2 years later: a reflection

I started blogging 2 years ago. to.the.date… This is my first blog post.

In that first post, I wrote about how I pretty much LIVED in the library and had decided to attend graduate school to get my MLIS. Today, I’m 2 years older and officially done with my MLIS coursework! Look at that! DREAMS DO COME TRUE!

So, here’s the reflecting part — the fact that I live in the library is still fact, but I am not physically IN a library for 8+ hours a day. Instead, I’ve learned that the library is the PEOPLE – the COMMUNITY. For the past 2 years, my social life, schooling, work, pleasure reading, blogging, tweeting, etc. has been library-related. I fit in here (in the library). I am comfortable sharing my thoughts and communicating with other people, but I also feel challenged to think critically. I think this combination makes my environment for learning rich. so rich.

In my first post, I shared a story from my early days of being a library cardholder. And so, I leave you with a not-even-week-old-story.

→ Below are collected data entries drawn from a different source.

{"compound": "BiO₆OsSc", "space_group": "P3̄1c, no. 163", "method": "r²SCAN", "average Bader charge of Bi [e]": 2.12, "average Bader charge of Sc [e]": 2.11, "average Bader charge of Os [e]": 2.52, "average Bader charge of O [e]": -1.12}
{"compound": "Ge₂PtTm", "space_group": "Immm, no. 71", "method": "r²SCAN", "average Bader charge of Tm [e]": 1.69, "average Bader charge of Pt [e]": -1.40, "average Bader charge of Ge [e]": -0.15}
{"compound": "Ce₂K₂MgSe₆", "space_group": "C2/m, no. 12", "method": "r2SCAN+rVV10", "average Bader charge of K [e]": 0.81, "average Bader charge of Ce [e]": 1.86, "average Bader charge of Mg [e]": 1.69, "average Bader charge of Se [e]": -1.17}
{"compound": "NiZn₁₁Zr", "space_group": "C2/m, no. 12", "method": "r²SCAN", "average Bader charge of Zr [e]": 1.48, "average Bader charge of Ni [e]": -0.46, "average Bader charge of Zn [e]": -0.09}
{"compound": "BNdRh₃", "space_group": "Pm3̄m, no. 221", "method": "r²SCAN", "average Bader charge of Nd [e]": 1.58, "average Bader charge of Rh [e]": -0.49, "average Bader charge of B [e]": -0.11}
{"compound": "AsAuK₂", "space_group": "Cmcm, no. 63", "method": "r2SCAN+rVV10", "average Bader charge of K [e]": 0.75, "average Bader charge of Au [e]": -0.55, "average Bader charge of As [e]": -0.96}
{"compound": "RbUIrO6", "space_group": "Imma", "method": "r²SCAN", "average Bader charge of Rb [e]": 0.92, "average Bader charge of U [e]": 3.00, "average Bader charge of Ir [e]": 2.20, "average Bader charge of O [e]": -1.02}
{"compound": "GaTe₃Y", "space_group": "Ama2, no. 40", "method": "r2SCAN+rVV10", "average Bader charge of Y [e]": 1.86, "average Bader charge of Ga [e]": 0.70, "average Bader charge of Te [e]": -0.85}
Computed values

| Compound | System | Method | Remark | Equilibrium trap charge state with EF at Ev of a-InGaZnO4 [e] | Stable defect charge for the Fermi level at the bottom of the conduction band of amorphous InGaZnO4 [e] |
|---|---|---|---|---|---|
| V_O–2H complex near the a-SiO2/a-InGaZnO4 interface in model 2 | a-InGaZnO4 side of interface 1, d = 0.5 Å | hybrid DFT (HSE06) | one site in one model; shallow levels aren't counted; the passivant doesn't stay bonded at the defect; a nearby site is lower; a lower state of another sort isn't counted; includes a wider rearrangement of the stack | 4 | 2 |
| V_O defect in the interface region of a-Al2O3 on a-InGaZnO4 | a-InGaZnO4 side of interface 1, d = 0.2 Å | HISS | one site in one model; shallow levels aren't counted; a lower structure may be missing | 2 | 0.00 |
| an O vacancy near the interface of amorphous HfO2 on amorphous InGaZnO4 | 6.3 Å into the amorphous InGaZnO4 from interface 1 | HISS | one site in one model; shallow levels aren't counted; a nearby site is lower; a lower state of another sort isn't counted; includes a wider rearrangement of the stack; a lower structure may be missing | 2 | 0.00 |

Q: What does WC give for TiNiCo6 (space group P4/mmm) (P4/mmm order with 33% unlike pairs)?
A: The magnetic moment is 1.08 μB per atom.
Computed values

(010) orthorhombic Be3Mo2B2 surface (space group Cmmm, #65)
functional: the study of adsorption in HSE06 (starting from r2SCAN's structures)
remark: on one of two sides that nearly tie
adsorption energy of CO by HSE06: -1.254 eV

crystal; space group; functional; perceptual lightness L*; a* (CIELAB colour); CIELAB b* (+ yellow, − blue); C*
cubic GaIrFeMn; F-43m; r2SCAN; 76; 3; -3; 4
orthorhombic PtPdCo; Cmcm; r2SCAN; 86; 0.00; 2; 2
tetragonal Ir2VTa5; P-4m2; r2SCAN; 84; -1; 0.00; 1
Zr2WIn; P4/mmm; r2SCAN; 76; 2; -2; 3
Ba5In4; C2/m; r2SCAN; 75; 1; 2; 2
orthorhombic FeMnB2; Pmn21; r2SCAN; 78; 1; 6; 6
orthorhombic NiLuGe; Pnma; r2SCAN; 74; 2; 6; 7
Ni6IrZn5; Immm; r2SCAN; 84; 0.00; 9; 9
tetragonal Au4AgPt4; I4/mmm; r2SCAN; 83; 1; 5; 5
tetragonal In3PtY4; P4/mmm; r2SCAN; 78; -1; -2; 3
orthorhombic Ag2LaSb2; Cmcm; r2SCAN+rVV10; 74; 2; -1; 3
trigonal Ti3CAsN; P-3m1; r2SCAN; 78; 3; 3; 4
tetragonal Sn3AgPt4Ca2; P-4m2; r2SCAN; 80; 3; 15; 15
tetragonal Zn6PdSr; P4/mmm; r2SCAN; 91; 0.00; 6; 6
cubic ordered Ga0.125Al0.875; Fm-3m; r2SCAN; 96; 0.00; -1; 1
cubic Zn2Ta3N; P4132; r2SCAN; 79; -1; 5; 5
monoclinic Cu2Sb (dicopper antimonide); C2/m; r2SCAN+rVV10; 84; 2; 5; 5
tetragonal InZnAg2; P4mm; r2SCAN; 89; 0.00; 0.00; 0.00
cubic SnGa2; Fd-3m; r2SCAN; 97; 0.00; 0.00; 0.00
orthorhombic Sn7Co2La3; Cmmm; r2SCAN; 78; -1; 2; 2
rhombohedral Ga2Ta5C3; R-3m; r2SCAN; 80; -1; 2; 2
orthorhombic Ga4Y; Imma; r2SCAN; 89; 0.00; 1; 1
orthorhombic ordered Mg0.5Zn0.5; Cmcm; r2SCAN; 91; -1; -3; 3
TbCu4Au; F-43m; r2SCAN; 76; -10; -5; 11
NaEuB12; Fm-3m; r2SCAN; 52; 0.00; -14; 14
tetragonal Al3Rh2V; P4/mmm; r2SCAN; 77; 0.00; 5; 5
hexagonal InHgNa; P-6m2; r2SCAN; 92; -6; 16; 17
tetragonal AgIrMg2; P4/mmm; r2SCAN; 83; 1; 12; 12
trigonal Sn2Ti3ScC2; P3m1; r2SCAN; 76; 1; 4; 4
monoclinic Zn2Ca2Ge; C2/m; r2SCAN; 75; 2; -2; 3
monoclinic ZnIrTi4; C2/m; r2SCAN; 82; -2; 7; 8
monoclinic BaSbP; P21/m; r2SCAN+rVV10; 75; 1; 8; 8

I recently had a phone interview for a job position where I was asked this question: “Sometimes it is difficult for library employees to follow policies and procedures because of conflicting opinions. Please tell us what you would do in this situation.” I asked for clarification of the types of policies or procedures and was given the example of when a lady returns a library book that was damaged and doesn’t want to pay for it (even though it is the policy). This lady would also be my friend.

I can see how this would be difficult for some people to push policy and force your friend to pay for the book, but I don’t think that would be an issue for me.

Being part of the library community (a library cardholder) is an exciting and life-changing opportunity. However, I was raised knowing that being a library cardholder gives you rights and also responsibilities. You are given the right to check out any book you want, read/watch whatever you want, use the Internet and the library databases, suggest purchases to the library, etc.; however, you are also responsible for following policy and procedure within the library. This could mean leaving the building when it is closing, not ripping e-formatted files and giving them to everyone else, and it also means paying your fines for late or damaged materials.

This is essentially how I answered my interview question. I also said that whether or not the person was my friend, I would express my gratitude for her involvement in the library community and offer to have more conversations with her about the rights and responsibilities of the library community.